A FastAPI-based REST API for CosyVoice voice cloning and text-to-speech synthesis with real-time streaming capabilities.
Supports both CosyVoice2 (v2 - Legacy) and CosyVoice3 (v3 - Latest, Recommended).
| Version | Model | Description |
|---|---|---|
| v1 | CosyVoice2-0.5B | Backward compatibility |
| v2 | CosyVoice2-0.5B | Legacy support |
| v3 | CosyVoice3-0.5B | Latest - Recommended |
- 9+ languages: Chinese, English, Japanese, Korean, German, Spanish, French, Italian, Russian
- 18+ Chinese dialects: Cantonese, Sichuan, Shanghai, Hokkien, Hakka, and more
- Instruction-based voice control: Control dialect, emotion, speed, volume via natural language
- ~150ms streaming latency: Ultra-low latency for real-time applications
- Better quality: Improved content consistency and speaker similarity
# Clone the repository
git clone https://github.com/sin-tag/CosyVoice2-API.git
cd CosyVoice2-API
# Create and activate virtual environment
python -m venv venv
source venv/bin/activate # Linux/macOS
# or
venv\Scripts\activate # Windows
# Install dependencies
pip install -r requirements.txt
# Run the server (default port: 8012)
######
Decide whether each of the following statements agrees with the technical page on the CosyVoice API. For each one, reply yes or no and quote the deciding words of the page exactly.
(a) The v3 version uses the model CosyVoice2-0.5B.
(b) Hokkien is among the Chinese dialects listed.
(c) The default port of the server is 8012.
######
First-principles data

With DFT (r2SCAN), we obtain for LaPtGa2Ge in I4mm an ε<sub>2</sub>^inter(0.5 eV) of 25, an ε<sub>2</sub>^inter(0.75 eV) of 43, an ε<sub>2</sub>^inter(1 eV) of 45, an ε<sub>2</sub>^inter(1.25 eV) of 24, an ε<sub>2</sub>^inter(1.5 eV) of 26 and an ε<sub>2</sub>^inter(2 eV) of 24.
Calculations on BaMgZn in No. 12 with DFT (r2SCAN) yield an ε<sub>2</sub>^inter(0.5 eV) of 42, an ε<sub>2</sub>^inter(0.75 eV) of 30, an ε<sub>2</sub>^inter(1 eV) of 25, an ε<sub>2</sub>^inter(1.25 eV) of 22, an ε<sub>2</sub>^inter(1.5 eV) of 16 and an ε<sub>2</sub>^inter(2 eV) of 13.
With DFT (r2SCAN), we obtain for Ti<sub>2</sub>AuC in No. 166 an ε<sub>2</sub>^inter(3 eV) of 12 and an ε<sub>2</sub>^inter(5 eV) of 12.
Calculations on Pd2AgZn3 in P4/mmm with DFT (r2SCAN) yield an ε<sub>2</sub>^inter(3 eV) of 6.4 and an ε<sub>2</sub>^inter(5 eV) of 5.7.
Calculations on Ti<sub>3</sub>MoIr<sub>2</sub> in No. 65 with DFT (r2SCAN) yield an ε<sub>2</sub>^inter(0.5 eV) of 43, an ε<sub>2</sub>^inter(0.75 eV) of 31, an ε<sub>2</sub>^inter(1 eV) of 34, an ε<sub>2</sub>^inter(1.25 eV) of 40, an ε<sub>2</sub>^inter(1.5 eV) of 43 and an ε<sub>2</sub>^inter(2 eV) of 40.
Calculations on La<sub>2</sub>Au<sub>3</sub>Ge in No. 69 with DFT (r2SCAN) yield an ε<sub>2</sub>^inter(3 eV) of 7.2 and an ε<sub>2</sub>^inter(5 eV) of 8.2.
With DFT (r2SCAN), we obtain for BaSr<sub>6</sub>Mg<sub>6</sub> in No. 71 an ε<sub>2</sub>^inter(3 eV) of 3.8 and an ε<sub>2</sub>^inter(5 eV) of 1.9.
Calculations on Ca<sub>2</sub>LaGe<sub>4</sub> in No. 71 with DFT (r2SCAN) yield an ε<sub>2</sub>^inter(0.5 eV) of 29, an ε<sub>2</sub>^inter(0.75 eV) of 20, an ε<sub>2</sub>^inter(1 eV) of 24, an ε<sub>2</sub>^inter(1.25 eV) of 20, an ε<sub>2</sub>^inter(1.5 eV) of 13 and an ε<sub>2</sub>^inter(2 eV) of 8.0.
Calculations on YGaSi in No. 74 with DFT (r2SCAN) yield an ε<sub>2</sub>^inter(0.5 eV) of 55, an ε<sub>2</sub>^inter(0.75 eV) of 44, an ε<sub>2</sub>^inter(1 eV) of 39, an ε<sub>2</sub>^inter(1.25 eV) of 33, an ε<sub>2</sub>^inter(1.5 eV) of 31 and an ε<sub>2</sub>^inter(2 eV) of 20.
Calculations on CaMg<sub>8</sub>Zn<sub>4</sub> in No. 139 with DFT (r2SCAN) yield an ε<sub>2</sub>^inter(3 eV) of 6.6 and an ε<sub>2</sub>^inter(5 eV) of 1.7.
With DFT (r2SCAN), we obtain for Sc3Ni2Rh in P4/mmm an ε<sub>2</sub>^inter(0.5 eV) of 50, an ε<sub>2</sub>^inter(0.75 eV) of 50, an ε<sub>2</sub>^inter(1 eV) of 19, an ε<sub>2</sub>^inter(1.25 eV) of 13, an ε<sub>2</sub>^inter(1.5 eV) of 10 and an ε<sub>2</sub>^inter(2 eV) of 7.1.
Calculations on Pt4BiP in C2/m with DFT (r2SCAN) yield an ε<sub>2</sub>^inter(0.5 eV) of 67, an ε<sub>2</sub>^inter(0.75 eV) of 43, an ε<sub>2</sub>^inter(1 eV) of 39, an ε<sub>2</sub>^inter(1.25 eV) of 37, an ε<sub>2</sub>^inter(1.5 eV) of 32 and an ε<sub>2</sub>^inter(2 eV) of 22.
Calculations on ScZr<sub>2</sub>NiCu<sub>2</sub>Al<sub>3</sub> in No. 38 with DFT (r2SCAN) yield an ε<sub>2</sub>^inter(3 eV) of 13 and an ε<sub>2</sub>^inter(5 eV) of 8.9.
With DFT (r2SCAN), we obtain for Sr<sub>2</sub>Ni<sub>3</sub>CuSi<sub>2</sub> in No. 156 an ε<sub>2</sub>^inter(0.5 eV) of 34, an ε<sub>2</sub>^inter(0.75 eV) of 12, an ε<sub>2</sub>^inter(1 eV) of 8.3, an ε<sub>2</sub>^inter(1.25 eV) of 9.0, an ε<sub>2</sub>^inter(1.5 eV) of 13 and an ε<sub>2</sub>^inter(2 eV) of 9.4.
With DFT (r2SCAN), we obtain for Au<sub>4</sub>Sn in No. 12 an ε<sub>2</sub>^inter(0.5 eV) of 55, an ε<sub>2</sub>^inter(0.75 eV) of 63, an ε<sub>2</sub>^inter(1 eV) of 62, an ε<sub>2</sub>^inter(1.25 eV) of 47, an ε<sub>2</sub>^inter(1.5 eV) of 36 and an ε<sub>2</sub>^inter(2 eV) of 17.
With DFT (r2SCAN), we obtain for Hf2ZrIrAu2Al3 in Amm2 an ε<sub>2</sub>^inter(0.5 eV) of 34, an ε<sub>2</sub>^inter(0.75 eV) of 37, an ε<sub>2</sub>^inter(1 eV) of 29, an ε<sub>2</sub>^inter(1.25 eV) of 24, an ε<sub>2</sub>^inter(1.5 eV) of 28 and an ε<sub>2</sub>^inter(2 eV) of 18.
With DFT (r2SCAN), we obtain for LaRuZn<sub>4</sub> in No. 51 an ε<sub>2</sub>^inter(3 eV) of 13 and an ε<sub>2</sub>^inter(5 eV) of 7.5.
Calculations on Au<sub>3</sub>InSn in No. 11 with DFT (r2SCAN) yield an ε<sub>2</sub>^inter(0.5 eV) of 118, an ε<sub>2</sub>^inter(0.75 eV) of 81, an ε<sub>2</sub>^inter(1 eV) of 52, an ε<sub>2</sub>^inter(1.25 eV) of 37, an ε<sub>2</sub>^inter(1.5 eV) of 28 and an ε<sub>2</sub>^inter(2 eV) of 18.
With r²SCAN+U, we obtain for TiNbO<sub>4</sub> in No. 65 an ε<sub>2</sub>^inter(3 eV) of 0.01 and an ε<sub>2</sub>^inter(5 eV) of 7.8.
Calculations on Hf<sub>3</sub>Ir<sub>2</sub>Si<sub>3</sub> in No. 63 with DFT (r2SCAN) yield an ε<sub>2</sub>^inter(3 eV) of 16 and an ε<sub>2</sub>^inter(5 eV) of 11.
Calculations on BaPdAs in No. 187 with r²SCAN+rVV10 yield an ε<sub>2</sub>^inter(0.5 eV) of 1.2, an ε<sub>2</sub>^inter(0.75 eV) of 4.9, an ε<sub>2</sub>^inter(1 eV) of 29, an ε<sub>2</sub>^inter(1.25 eV) of 5.8, an ε<sub>2</sub>^inter(1.5 eV) of 2.3 and an ε<sub>2</sub>^inter(2 eV) of 14.
Calculations on Mg<sub>4</sub>Pd<sub>2</sub>Ga<sub>3</sub> in No. 12 with DFT (r2SCAN) yield an ε<sub>2</sub>^inter(0.5 eV) of 83, an ε<sub>2</sub>^inter(0.75 eV) of 64, an ε<sub>2</sub>^inter(1 eV) of 42, an ε<sub>2</sub>^inter(1.25 eV) of 31, an ε<sub>2</sub>^inter(1.5 eV) of 26 and an ε<sub>2</sub>^inter(2 eV) of 18.
Calculations on Sc<sub>4</sub>Pt<sub>2</sub>AgGa in No. 166 with DFT (r2SCAN) yield an ε<sub>2</sub>^inter(3 eV) of 8.1 and an ε<sub>2</sub>^inter(5 eV) of 11.
With DFT (r2SCAN), we obtain for Y<sub>3</sub>Pd<sub>4</sub>Si<sub>4</sub> in No. 71 an ε<sub>2</sub>^inter(3 eV) of 15 and an ε<sub>2</sub>^inter(5 eV) of 7.9.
######
### TASK RESULT
(a) No: "| v3 | CosyVoice3-0.5B | Latest - Recommended |"
(b) Yes: "18+ Chinese dialects: Cantonese, Sichuan, Shanghai, Hokkien, Hakka, and more"
(c) Yes: "Run the server (default port: 8012)"